- _Exercise brief_
Locate the line that contains "4.2428 0 1.5089" in the entries below, then repeat it and every following line through the line that contains "What does the calculation predict?", exactly, and no others.

- _Provided records_
....

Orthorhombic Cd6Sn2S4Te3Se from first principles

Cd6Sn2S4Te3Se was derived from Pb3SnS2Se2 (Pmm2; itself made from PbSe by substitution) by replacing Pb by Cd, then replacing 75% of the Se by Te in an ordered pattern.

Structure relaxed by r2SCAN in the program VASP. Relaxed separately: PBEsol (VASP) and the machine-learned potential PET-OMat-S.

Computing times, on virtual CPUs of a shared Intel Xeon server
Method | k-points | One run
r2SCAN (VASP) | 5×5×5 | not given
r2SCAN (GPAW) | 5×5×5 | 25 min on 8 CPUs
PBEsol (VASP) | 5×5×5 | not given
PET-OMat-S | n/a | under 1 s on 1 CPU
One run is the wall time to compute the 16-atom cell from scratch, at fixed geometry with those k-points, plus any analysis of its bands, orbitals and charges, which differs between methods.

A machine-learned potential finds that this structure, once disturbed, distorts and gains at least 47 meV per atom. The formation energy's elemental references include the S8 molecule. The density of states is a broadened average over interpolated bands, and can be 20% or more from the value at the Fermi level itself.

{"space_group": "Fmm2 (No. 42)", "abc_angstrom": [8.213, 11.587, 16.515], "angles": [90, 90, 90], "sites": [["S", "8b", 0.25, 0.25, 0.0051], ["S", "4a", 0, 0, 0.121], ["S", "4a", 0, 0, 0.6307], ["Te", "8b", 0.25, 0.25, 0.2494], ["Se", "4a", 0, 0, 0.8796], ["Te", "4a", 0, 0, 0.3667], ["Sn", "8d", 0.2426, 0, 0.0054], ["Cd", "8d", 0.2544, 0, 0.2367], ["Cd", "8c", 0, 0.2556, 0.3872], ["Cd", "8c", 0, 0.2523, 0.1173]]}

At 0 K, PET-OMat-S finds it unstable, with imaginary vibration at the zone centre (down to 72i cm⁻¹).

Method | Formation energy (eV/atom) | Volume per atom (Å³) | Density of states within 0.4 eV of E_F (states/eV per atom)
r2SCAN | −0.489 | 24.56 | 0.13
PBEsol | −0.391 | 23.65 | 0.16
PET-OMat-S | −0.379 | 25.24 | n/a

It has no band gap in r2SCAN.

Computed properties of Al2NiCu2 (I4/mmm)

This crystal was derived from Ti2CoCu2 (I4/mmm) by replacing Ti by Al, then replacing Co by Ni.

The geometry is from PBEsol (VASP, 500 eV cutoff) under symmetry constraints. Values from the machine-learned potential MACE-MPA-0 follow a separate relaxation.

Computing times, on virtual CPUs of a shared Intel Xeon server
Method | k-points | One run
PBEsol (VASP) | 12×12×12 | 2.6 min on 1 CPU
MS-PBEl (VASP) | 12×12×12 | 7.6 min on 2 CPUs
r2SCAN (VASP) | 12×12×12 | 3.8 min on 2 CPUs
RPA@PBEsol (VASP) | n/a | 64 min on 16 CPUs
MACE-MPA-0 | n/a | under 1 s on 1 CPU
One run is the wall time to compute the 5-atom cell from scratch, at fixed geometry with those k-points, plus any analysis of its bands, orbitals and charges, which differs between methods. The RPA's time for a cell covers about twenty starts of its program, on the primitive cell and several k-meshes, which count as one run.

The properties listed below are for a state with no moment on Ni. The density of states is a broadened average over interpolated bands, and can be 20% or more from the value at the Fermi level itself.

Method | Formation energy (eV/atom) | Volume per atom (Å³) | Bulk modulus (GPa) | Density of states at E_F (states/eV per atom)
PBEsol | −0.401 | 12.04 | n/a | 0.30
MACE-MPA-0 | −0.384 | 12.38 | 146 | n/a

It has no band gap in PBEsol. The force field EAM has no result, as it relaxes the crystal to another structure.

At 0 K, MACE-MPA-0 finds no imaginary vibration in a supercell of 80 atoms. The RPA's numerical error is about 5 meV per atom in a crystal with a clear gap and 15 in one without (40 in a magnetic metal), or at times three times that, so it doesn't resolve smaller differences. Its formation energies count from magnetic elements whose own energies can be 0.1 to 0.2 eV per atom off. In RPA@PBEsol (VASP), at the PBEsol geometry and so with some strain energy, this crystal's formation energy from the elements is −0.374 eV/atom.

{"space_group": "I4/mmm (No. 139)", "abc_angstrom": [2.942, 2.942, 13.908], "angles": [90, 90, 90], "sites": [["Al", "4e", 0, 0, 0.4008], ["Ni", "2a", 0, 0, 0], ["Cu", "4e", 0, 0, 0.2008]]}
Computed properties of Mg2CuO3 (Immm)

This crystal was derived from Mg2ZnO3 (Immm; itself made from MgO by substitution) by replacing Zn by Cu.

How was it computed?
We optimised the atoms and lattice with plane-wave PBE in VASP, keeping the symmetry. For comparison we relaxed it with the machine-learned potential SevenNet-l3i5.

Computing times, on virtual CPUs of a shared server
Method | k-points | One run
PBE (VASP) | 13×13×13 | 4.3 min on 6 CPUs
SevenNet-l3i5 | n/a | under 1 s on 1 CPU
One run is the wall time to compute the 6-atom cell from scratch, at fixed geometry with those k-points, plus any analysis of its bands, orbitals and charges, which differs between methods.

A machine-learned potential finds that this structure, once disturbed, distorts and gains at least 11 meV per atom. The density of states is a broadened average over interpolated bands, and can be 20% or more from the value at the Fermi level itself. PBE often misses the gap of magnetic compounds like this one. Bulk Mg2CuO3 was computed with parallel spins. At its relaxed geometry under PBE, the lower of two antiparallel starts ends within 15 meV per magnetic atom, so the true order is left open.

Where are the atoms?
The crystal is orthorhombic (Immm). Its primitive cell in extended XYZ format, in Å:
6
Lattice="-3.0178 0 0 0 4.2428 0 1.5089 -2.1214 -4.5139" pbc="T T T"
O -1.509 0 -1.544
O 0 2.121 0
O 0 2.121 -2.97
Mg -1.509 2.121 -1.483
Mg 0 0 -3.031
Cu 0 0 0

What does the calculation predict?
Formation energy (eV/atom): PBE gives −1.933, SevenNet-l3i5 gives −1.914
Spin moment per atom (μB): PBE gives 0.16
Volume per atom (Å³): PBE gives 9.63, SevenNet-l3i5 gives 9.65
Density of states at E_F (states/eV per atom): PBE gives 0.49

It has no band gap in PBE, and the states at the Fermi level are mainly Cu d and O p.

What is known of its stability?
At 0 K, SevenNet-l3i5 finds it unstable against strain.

....

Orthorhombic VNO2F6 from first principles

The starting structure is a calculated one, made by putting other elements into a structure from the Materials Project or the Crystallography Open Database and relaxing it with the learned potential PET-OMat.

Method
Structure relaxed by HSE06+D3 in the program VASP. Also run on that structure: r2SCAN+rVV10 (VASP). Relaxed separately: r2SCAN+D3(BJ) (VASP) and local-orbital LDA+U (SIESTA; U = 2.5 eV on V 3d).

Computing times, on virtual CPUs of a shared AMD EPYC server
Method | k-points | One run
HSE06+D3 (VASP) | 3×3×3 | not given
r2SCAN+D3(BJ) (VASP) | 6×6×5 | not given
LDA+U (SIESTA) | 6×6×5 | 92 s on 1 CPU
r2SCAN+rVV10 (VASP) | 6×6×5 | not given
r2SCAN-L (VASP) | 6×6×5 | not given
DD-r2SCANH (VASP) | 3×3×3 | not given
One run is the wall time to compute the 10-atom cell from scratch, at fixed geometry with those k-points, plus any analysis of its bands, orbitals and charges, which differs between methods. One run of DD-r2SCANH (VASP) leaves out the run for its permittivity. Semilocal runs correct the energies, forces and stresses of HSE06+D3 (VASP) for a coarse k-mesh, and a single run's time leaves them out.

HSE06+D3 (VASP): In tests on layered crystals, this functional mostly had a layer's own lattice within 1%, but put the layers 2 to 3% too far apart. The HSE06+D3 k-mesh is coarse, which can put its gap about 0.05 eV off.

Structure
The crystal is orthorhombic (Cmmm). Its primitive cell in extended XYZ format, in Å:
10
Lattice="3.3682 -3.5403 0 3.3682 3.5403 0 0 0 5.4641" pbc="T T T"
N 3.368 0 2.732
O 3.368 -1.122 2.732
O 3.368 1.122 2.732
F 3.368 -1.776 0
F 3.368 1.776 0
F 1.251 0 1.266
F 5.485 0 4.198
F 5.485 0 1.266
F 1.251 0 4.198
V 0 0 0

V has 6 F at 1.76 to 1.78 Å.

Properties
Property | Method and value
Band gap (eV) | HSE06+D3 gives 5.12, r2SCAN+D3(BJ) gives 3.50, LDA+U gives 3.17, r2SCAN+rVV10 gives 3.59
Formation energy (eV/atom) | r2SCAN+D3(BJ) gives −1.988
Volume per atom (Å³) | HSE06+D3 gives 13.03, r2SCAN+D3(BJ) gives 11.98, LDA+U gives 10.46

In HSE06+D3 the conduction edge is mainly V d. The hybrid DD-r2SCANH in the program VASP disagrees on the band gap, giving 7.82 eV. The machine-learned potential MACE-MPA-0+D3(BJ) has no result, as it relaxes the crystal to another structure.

....

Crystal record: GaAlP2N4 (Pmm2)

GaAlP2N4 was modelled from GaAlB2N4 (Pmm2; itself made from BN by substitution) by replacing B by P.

....

- _Solution to this exercise_
Lattice="-3.0178 0 0 0 4.2428 0 1.5089 -2.1214 -4.5139" pbc="T T T"
O -1.509 0 -1.544
O 0 2.121 0
O 0 2.121 -2.97
Mg -1.509 2.121 -1.483
Mg 0 0 -3.031
Cu 0 0 0

What does the calculation predict?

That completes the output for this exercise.